Safety Analysis for Distributed Coupled-Cavity Laser based Wireless Power Transfer

TL;DR

This paper evaluates the safety of distributed coupled-cavity laser wireless power transfer systems, demonstrating their ability to deliver high power safely over long distances while minimizing risks to skin, eyes, and small objects.

Contribution

It introduces a comprehensive safety assessment framework for DCCL-WPT systems, including irradiation modeling, human eye safety evaluation, and intrusion sensitivity analysis.

Findings

Achieves over 600 mW charging power at 5 m distance under skin-safe conditions.

Demonstrates 150 mW charging power with eye-safe beam parameters.

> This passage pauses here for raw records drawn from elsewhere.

Calculated properties

We ran RPBE//rev-vdW-DF2 on CH3N(a) → CH3(a) + N(a) on the Mo(110) facet (remark: not checked against measurements) and found that its ΔE_rxn (species adsorbed separately) is -0.37 eV.
We ran ωB97M-V//ωB97X-D3(BJ) on the gas-phase DEA reaction TaCl5(CO) + e⁻ → TaCl4(CO) + Cl⁻ (remark: not checked against measurements) and found that its thermochemical threshold at 0 K is -0.17 eV.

We ran PBEsol on Zn₄Al₃GaAs₄O₄ [P1, #1] and found that its volume is 16.3 Å³ per atom.
We ran optB88-vdW on Zr₆Al₂GaC₃ [C2/m, #12] (-2% biaxial strain in the (001) plane) and found that its density of states within about 0.4 eV of the Fermi level is 0.433 states/eV per atom.
When NaGaGeO4 [I-4] is calculated with SevenNet-l3i5 (machine-learned potential), the lowest optical phonon at the zone centre (negative if imaginary) is 123.6 cm⁻¹.
We ran PBEsol on Ba2EuCaMg2 [I4/mmm] (remark: not the ground state; without LO-TO splitting) and found that its highest zone-center phonon frequency is 165 cm⁻¹.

Calculated properties

triclinic Bi7CoO6(BO3)4 [P1]
functional: HSE06 hybrid DFT
calculated least direct gap: 2.62 eV

tetragonal AgBS2 [I-42d]
functional: r²SCANh
calculated least direct gap: 3.13 eV
density: 4.72 g/cm³
energy above competing phases: 46 meV/atom

tetragonal CuZr2O5 [I4/m]
functional: r2SCAN meta-GGA
calculated least direct gap: 1.60 eV

Mg2Be(CN2)3 [Pc]
functional: HSE06 hybrid DFT
calculated least direct gap: 4.89 eV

Td-WSe2 (space group Pmn21) was studied in optB88-vdW, where its ΔE relative to 2H equals 79.46 meV per atom.
Within LDA, MoTe2 (space group P63mc, No. 186) (remark: doubtful: it includes the strain energy of another functional's geometry) is found to have a ΔE relative to 2H of 10.76 meV per atom.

An In atom (bonded to 6 O at 2.11 to 2.33 Å; 4.5 Å into the amorphous InGaZnO4 from the interface) in a stack of amorphous HfO2 on amorphous InGaZnO4 was studied in HSE06 ΔSCF (remark: atoms' shifts narrowly missed their lab check; one small model of the interface), where its core-level In 3d binding-energy shift (relative to the mean line inside the amorphous InGaZnO4) equals -0.13 eV.
An In atom (neighbours O at 2.12, 2.15, 2.20, 2.21 and 2.30 Å; nearest metal In at 3.16 Å; 3.34 Å from the defect) at an O vacancy (charge +2; the missing O was bonded to 3 In; nearest metals In at 2.0 Å, In at 2.3 Å, In at 2.7 Å, In at 3.2 Å and In at 3.3 Å) in amorphous In-Zn-O with In:Zn = 5:1 was studied in LAK ΔSCF on r2SCAN geometries (remark: not checked against measurements; a learned potential made the glass; without the cell's charged background, about 0.2 eV higher per unit of positive charge), where its core-level In 3d binding-energy shift (relative to its element's mean in the defect-free film) equals 0.54 eV.
An In atom (with a share of the trapped electrons; neighbours O at 2.10, 2.25, 2.27 and 2.29 Å; nearest metal Ga at 2.88 Å; 1.88 Å from the defect) at an O vacancy (charge 0; the missing O was bonded to 2 In and 2 Ga; nearest metals In at 1.9 Å, Ga at 2.2 Å, In at 2.3 Å, Ga at 2.4 Å and In at 2.9 Å) in amorphous In-Ga-Zn oxide (In:Ga:Zn = 3:2:1) was studied in LAK ΔSCF on r2SCAN geometries (remark: not checked against measurements; a learned potential made the glass), where its core-level In 3d binding-energy shift (relative to its element's mean in the defect-free film) equals -0.71 eV.
Within LAK ΔSCF on r2SCAN geometries, an In atom (with a share of the trapped electrons; neighbours O at 2.09, 2.15, 2.32 and 2.36 Å; nearest metal Ga at 2.67 Å; 1.62 Å from the defect) at an O vacancy (charge 0; the missing O was bonded to 1 In, 2 Ga and 1 Zn; nearest metals Ga at 1.6 Å, In at 1.6 Å, Zn at 1.9 Å, Ga at 3.2 Å and Ga at 3.2 Å) in a-In–Ga–Zn–O with cation ratio In:Ga:Zn = 1:2:1 (remark: not checked against measurements; a learned potential made the glass; includes a lasting rearrangement of the glass) is found to have a core-level In 3d binding-energy shift (relative to its element's mean in the defect-free film) of -0.26 eV.
Within HSE06 ΔSCF on r2SCAN geometries, an In atom (with a share of the trapped electrons; neighbours O at 2.05, 2.06 and 2.08 Å; nearest metal In at 2.66 Å; 2.49 Å from the defect) at interstitial H (charge -1; as a hydroxyl; nearest metals Zn at 2.2 Å, Zn at 2.3 Å, In at 2.5 Å, Zn at 2.7 Å and Zn at 2.9 Å) in amorphous In-Ga-Zn oxide (In:Ga:Zn = 1:1:4) (remark: not checked against measurements; a learned potential made the glass; metals trap two of the electrons, and in HSE06 such forms are almost never as stable as charge +1; includes a lasting rearrangement of the glass; without the cell's charged background, about 0.2 eV higher per unit of positive charge) is found to have a core-level In 3d binding-energy shift (relative to its element's mean in the defect-free film) of -0.45 eV.
Substitutional tellurium neighboring substitutional indium in diamond cubic elemental silicon in Fd-3m (charge +1, atom: In with 3 Si at 2.49 Å and 1 Te at 2.85 Å, part of the defect) was studied in r2SCAN ΔSCF (remark: such values missed their lab check, which had only other elements; one k-point can split like atoms by about 0.3 eV), where its core-level In 3d binding-energy shift (relative to In on Si's site at charge -1) equals 1.16 eV, its initial-state part of the In 3d shift (relative to In on Si's site at charge -1) equals 1.07 eV and its final-state (screening) part of the In 3d shift (relative to In on Si's site at charge -1) equals 0.09 eV.
Within r2SCAN ΔSCF, an In atom (with a share of the trapped electrons; neighbours O at 2.16, 2.19 and 2.20 Å; nearest metal Zn at 2.75 Å; 3.31 Å from the defect) at interstitial H (charge -1; as a hydroxyl; nearest metals Zn at 2.4 Å, Zn at 2.5 Å, Zn at 2.6 Å, In at 2.8 Å and Zn at 3.1 Å) in a-In–Ga–Zn–O with cation ratio In:Ga:Zn = 1:1:2 (remark: not checked against measurements; a learned potential made the glass; it may ionize in a larger cell; metals trap two of the electrons, and in HSE06 such forms are almost never as stable as charge +1; without the cell's charged background, about 0.2 eV higher per unit of positive charge) is found to have a core-level In 3d binding-energy shift (relative to its element's mean in the defect-free film) of -1.05 eV.
An In atom (with a share of the trapped electrons; neighbours O at 2.18, 2.20, 2.26 and 2.36 Å; nearest metal Zn at 2.68 Å; 3.21 Å from the defect) at interstitial H (charge -1; as a hydroxyl; nearest metals Zn at 2.5 Å, Zn at 2.5 Å, Zn at 2.7 Å, In at 2.9 Å and Zn at 3.1 Å) in amorphous In-Zn-O with In:Zn = 1:2 was studied in LAK ΔSCF on r2SCAN geometries (remark: not checked against measurements; a learned potential made the glass; it may ionize in a larger cell; metals trap two of the electrons, and in HSE06 such forms are almost never as stable as charge +1; includes a lasting rearrangement of the glass; without the cell's charged background, about 0.2 eV higher per unit of positive charge), where its core-level In 3d binding-energy shift (relative to its element's mean in the defect-free film) equals -0.26 eV.
An In atom (bonded to 5 O at 2.00 to 2.43 Å; 2.1 Å from the defect's centre; 1.1 Å into the amorphous InGaZnO4 from the interface) at an O vacancy (charge +2; 0.4 Å into the amorphous Al2O3 from the interface) in a stack of amorphous InGaZnO4 capped with amorphous Al2O3 was studied in r2SCAN ΔSCF on HSE06 geometries (remark: atoms' shifts narrowly missed their lab check; one small model of the interface; includes a wider rearrangement of the stack; atoms move off their sites), where its core-level In 3d binding-energy shift (relative to the same atom without the defect) equals -0.02 eV.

Calculations on K2PdC2 (potassium palladium carbide) in P-3m1, no. 164 (-1.2% strain applied along the [0001] axis) with HSE06 yield a theoretical direct gap Eg,dir of 2.175 eV. In the lab, unstrained K2PdC2 (P-3m1) shows a smallest direct gap of 2.55 eV (powder, diffuse reflectance).
With PBE, we obtain for Zr2NiP (zirconium nickel phosphide) in P21/m, no. 11 a mean atomic volume of 16.8 Å³/atom.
## Cd4SSe2Te [Amm2], under 4 GPa
r2SCAN results
calculated lowest direct band-gap energy E_dir: 0.710 eV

ωB97M-V/SMD//B3LYP-D4 with no outer waters run on [Sc(SO₄)(H₂O)₅]⁺ in aqueous solution, pentagonal bipyramidal, singlet, ligand bound by 2 sulfuryl O; ligand, in any protonation state: sulfate finished: Wiberg bond order from Sc to the ligand's sulfuryl O = 0.44, minimum Sc–water Wiberg bond order = 0.32, Sc–H₂O Wiberg bond order (highest value) = 0.36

Shows high sensitivity to small-object intrusion, enabling hazard mitigation.

Abstract

Intracavity laser-based systems are emerging as key enablers for next-generation wireless communications, positioning, and wireless power transfer (WPT). Distributed coupled-cavity laser (DCCL) systems, as a representative configuration, have been proposed to expand the field of view (FoV) and enhance safety. This paper investigates the safety assessment of DCCL-WPT systems through three case studies: skin safety, eye safety, and small-object intrusion sensitivity. First, we establish a safety analysis model to quantify irradiation levels on intruding objects in the beam path, which simulates intracavity beam propagation using diffraction modeling and gain-loss dynamics under case-specific boundary conditions. Next, we formulate an eye safety evaluation tailored for DCCL-WPT systems using a human head model to identify potential exposure angles and distances. Ray tracing confirms that intracavity beams are not focused onto the retina, making cornea exposure the primary consideration (irradiance is below 0.1 W/cm2). Numerical results demonstrate that DCCL-WPT achieves: i) over 600 mW charging power under skin-safe conditions at 5 m distance (100 mW over 16{\deg} FoV), and nearly 50% lower irradiance on intruding objects compared to single-cavity systems; ii) 150 mW charging power under eye-safe conditions with 650 mW 1064 nm output beam power, far beyond the typical ~10 mW eye-safe threshold; iii) high sensitivity to small-object intrusion, enabling hazard mitigation. These findings underscore the practicality of DCCL-WPT systems for mobile, long-distance, and safe energy transfer, and lay the groundwork for future safety-aware optimizations in real-world deployments.